It turns out -via Gauss-Ostrogradsky's Divergence Theorem- that \begin{align} &\bbox[5px,#ffd]{\int_{0}^{1}\int_{0}^{1}\int_{0}^{1} \pars{1 + u^{2} + v^{2} + w^{2}}^{-2}\,\,\dd u\,\dd v\,\dd w} \\[5mm] = & -\,{1 \over 4\pi}\iint_{S} \nabla\Phi\pars{r}\cdot\dd\vec{S}\quad \pars{\begin{array}{l} \ds{S}\ \mbox{is the}\ \ds{\pars{0,1}^{3}}\ \mbox{box surface} \end{array}} \end{align} By symmetry considerations:

• The contribution, to the surface integration, from the sides that intersects the origin of coordinates $\underline{vanish\ out}$.
•••
● **Exercise requirements**
• A. Which variables appear squared inside the triple integral in the passage on the Divergence Theorem? List all three.
• B. What does S stand for in the passage on the Divergence Theorem?

● **Supplied information**
•••
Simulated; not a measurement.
{"formula": "Sr8IrPd2", "space_group": "C2/m", "property": "Mössbauer parameters", "of": {"nucleus": "193Ir"}, "method": {"name": "r²SCAN+rVV10", "program": "our DFT code", "known_error": "In our tests its isomer shifts missed 7 measured ones by 0.12 mm/s on average, of a range of 2.5, but none was in an alloy."}, "notes": ["The parameters are for atoms at rest. They are calculated with harder PAW data than usual. Velocities are for the γ ray of 73 keV. The splitting has the sign of eQVzz, for the ground level's tabulated quadrupole moment Q of +751 mb (Stone, IAEA, INDC(NDS)-0833, 2021).", "The isomer shift is against Ir metal, from the density at the nucleus by a straight line that is fitted to the measured shifts of 7 sites. So few sites make the known error itself unsure, and five of them are complex ions, which we calculated in salts of our own choice. We have compared this nucleus's splitting with measurement in only one oxide, where they agreed.", "Spin–orbit coupling is left out, which can move the gradients at and beside Ir. In our tests it moved some heavy elements' by next to nothing, and Bi's in Bi₂Se₃ by over half.", "In our repeats, our DFT code's and VASP's largest splittings of this nucleus differed by over a quarter in 8 of 34 crystals.", "Where the asymmetry is near 1, the signs and Vzz's axis say little."], "values": {"sites": {"Ir": {"isomer_shift_mm_per_s": 3.12}}}, "structure": {"cell": {"a": 14.241, "b": 7.862, "c": 8.138, "beta": 90.14}, "sites": [["Sr", "4i", 0.1946, 0, 0.8846], ["Sr", "4i", 0.2875, 0, 0.3981], ["Sr", "8j", 0.0373, 0.2407, 0.2555], ["Ir", "2a", 0, 0, 0], ["Pd", "4i", 0.0963, 0, 0.5458]], "relaxed_in": "r²SCAN+rVV10", "starting_structure": "a calculated one from the Alexandria database"}, "ground_state": {"method": "r²SCAN+rVV10", "program": "our DFT code", "energy_above_hull_meV_per_atom": 95, "magnetic_order": "none"}, "notes_on_the_results": {"notes": ["By Löwdin's projections, Ir's d orbitals hold 8.38 electrons, and dxy + dx²−y² − (dxz + dyz)/2 − dz² is +0.03, with z along the axis of Vzz. These counts move charge from anions to cations, so they compare only between sites with like neighbours, and to about 0.03 electron. A positive imbalance makes Vzz more positive, but uneven p orbitals, which aren't counted, often outweigh it."]}, "run_times": {"this_property": ["Our DFT code, r²SCAN+rVV10 single point with electric field gradients, 2 runs (11 atoms, 800 eV cutoff): 63 s (200 k-points) and 2.3 min (448 k-points) on 16 vCPUs (Intel Xeon).", "Our DFT code, r²SCAN+rVV10 single point (11 atoms, 200 k-points): 30 s on 16 vCPUs (Intel Xeon).", "Together these used 61 vCPU-minutes."]}}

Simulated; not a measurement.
{"formula": "K2HgZrI6", "space_group": "R3", "property": "relaxed structure and formation energy", "method": {"name": "r²SCAN+rVV10", "program": "our DFT code"}, "notes": ["The values with spin–orbit coupling rest on a further run, with no atom moved. All the others leave it out. In our tests on six compounds, our DFT code and VASP differed by 0.01 eV per atom on average in the coupling's effect on the formation energy.", "The hull is built from a list of measured and predicted phases of these elements, in the same method. Most of those were relaxed by a learned potential and then loosely by DFT, which in a few left the potential's cell as it was.", "In our tests the cohesive energies of 22 transition metals missed by 0.4 eV per atom on average, and a compound carries its elements' errors in proportion.", "A label such as K1 counts that element's sites, in the structure's order.", "Our list of phases has no other structure of this formula, so none was compared.", "The gap of a halide in r²SCAN+rVV10 is typically 25 to 35% too narrow, by our tests."], "caution": "Some of these results are doubtful; see the notes after them.", "structure": {"cell": {"a": 8.838, "c": 19.234}, "sites": [["K", "3a", 0, 0, 0], ["K", "3a", 0, 0, 0.4455], ["Hg", "3a", 0, 0, 0.1991], ["Zr", "3a", 0, 0, 0.6793], ["I", "9b", -0.0013, 0.7351, 0.593], ["I", "9b", 0.052, 0.4186, 0.4326]], "relaxed_in": "r²SCAN+rVV10", "before_relaxation": {"source": "a calculated one from the Alexandria database", "space_group": "R3", "cell": {"a": 8.668, "c": 23.469}, "sites": [["K", "3a", 0, 0, 0], ["K", "3a", 0, 0, 0.4745], ["Hg", "3a", 0, 0, 0.1694], ["Zr", "3a", 0, 0, 0.6637], ["I", "9b", 0.0114, 0.7348, 0.5921], ["I", "9b", 0.0634, 0.3937, 0.4022]]}}, "values": {"formation_energy_eV_per_atom": -1.139, "energy_above_hull_meV_per_atom": 99, "cohesive_energy_eV_per_atom": 2.87, "band_gap_eV": 1.39, "gap_is_direct": true, "least_direct_gap_eV": 1.39, "density_g_per_cm3": 4.33, "volume_Å3_per_atom": 43.37, "magnetic_order": "none", "formation_energy_with_spin_orbit_eV_per_atom": -1.118, "band_gap_with_spin_orbit_eV": 1.36, "least_direct_gap_with_spin_orbit_eV": 1.36, "dimensions_of_bonding": 3, "is_polar": true, "nearest_neighbours_Å": {"Zr–I": 2.86, "Hg–I": 3.49, "K–I": 3.5}, "neighbours": {"K1": "6 I (3 at 3.59 and 3 at 3.64 Å) and 1 Hg at 3.83 Å", "K2": "6 I (3 at 3.50 and 3 at 3.68 Å)", "Hg": "6 I (3 at 3.49 and 3 at 3.65 Å) and 1 K at 3.83 Å [HgI₆ octahedron, angles 75 to 109°]", "Zr": "6 I (3 at 2.86 and 3 at 2.88 Å) [ZrI₆ octahedron, angles 87 to 94°]", "I1": "1 Zr at 2.86 Å, 1 Hg at 3.49 Å and 2 K at 3.59 and 3.68 Å", "I2": "1 Zr at 2.88 Å, 2 K at 3.50 and 3.64 Å and 1 Hg at 3.65 Å"}, "lowest_mixture_of_other_formulas": [{"formula": "K2ZrI6", "space_group": "P2_1/c", "share_of_atoms": 0.9, "formation_energy_eV_per_atom": -1.375, "structure_is_from": "Alexandria"}, {"formula": "Hg", "share_of_atoms": 0.1}], "energy_above_that_mixture_meV_per_atom": 99}, "notes_on_the_results": {"notes": ["DFT reaches this structure both by itself and after a learned potential has taken the relaxation's first steps. No distortion of lower symmetry was looked for, except any that an order of spins or orbitals brings, so the crystal may be unstable against one.", "The crystal's relaxation moved far from the starting structure.", "Through its 6 I, Hg shares corners with 6 Zr. Through its 6 I, Zr shares corners with 6 Hg. That count leaves out K.", "The formation energy is relative to bcc K, solid Hg, ω-Zr (lower in r²SCAN+rVV10 than its usual form) and solid I₂.", "No moments survive from a start with parallel spins.", "The band gap is direct, at the zone-boundary point k = (0, 0, 1.5). The valence bands are as high at a point near k = (0, 0, 0.99), to within 0.01 eV. Here k is in the reciprocal axes of the conventional cell."], "on_the_method": {"known_error": "On compounds with a large volume per atom in our tests, it missed measured formation enthalpies by 0.06 eV per atom and volumes by 1.7% on average. Its competing phases and elements may have used any of our builds. Put on one zero, their energies agreed within 0.13 meV per atom in nine of ten, but about one magnetic run in fifty ended in another state."}}, "run_times": {"relaxation_and_ground_state": ["The learned potential PET-MAD, first guess at the structure, which DFT may not use (10 atoms): 16 s on 4 vCPUs (AMD EPYC).", "Our DFT code, r²SCAN+rVV10 single point, 3 runs (10 atoms): from 11 s (16 k-points) to 29 s (25 k-points, spin-polarised) on 4 vCPUs (Intel Xeon), summing to 69 s.", "Our DFT code, r²SCAN+rVV10 relaxation, 3 runs (10 atoms): from 7 s (3×3×3 k-mesh, 2 steps) to 31 s (3×3×3 k-mesh, 11 steps) on 16 vCPUs (Intel Xeon), summing to 55 s.", "Our DFT code, r²SCAN+rVV10 relaxation, 2 runs (10 atoms, 16 k-points): 12 s (2 steps) and 46 s (11 steps) on 4 vCPUs (Intel Xeon).", "Our DFT code, r²SCAN+rVV10 single point with band energies, 2 runs (10 atoms, 3×3×3 k-mesh): 13 s (bands at 40 k-points) and 15 s (bands at 43 k-points) on 16 vCPUs (Intel Xeon).", "Our DFT code, r²SCAN+rVV10 single point with band energies (10 atoms, 3×3×3 k-mesh, bands at 7 k-points): 16 s on 4 vCPUs (Intel Xeon).", "Our DFT code, r²SCAN+rVV10+SOC single point with band energies (10 atoms, 16 k-points, bands at 8 k-points): 14 s on 16 vCPUs (Intel Xeon).", "Together these used 36 vCPU-minutes."]}}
•••
● **Solutions to the exercise**
• A. u, v, w

• B. The (0,1)^3 box surface.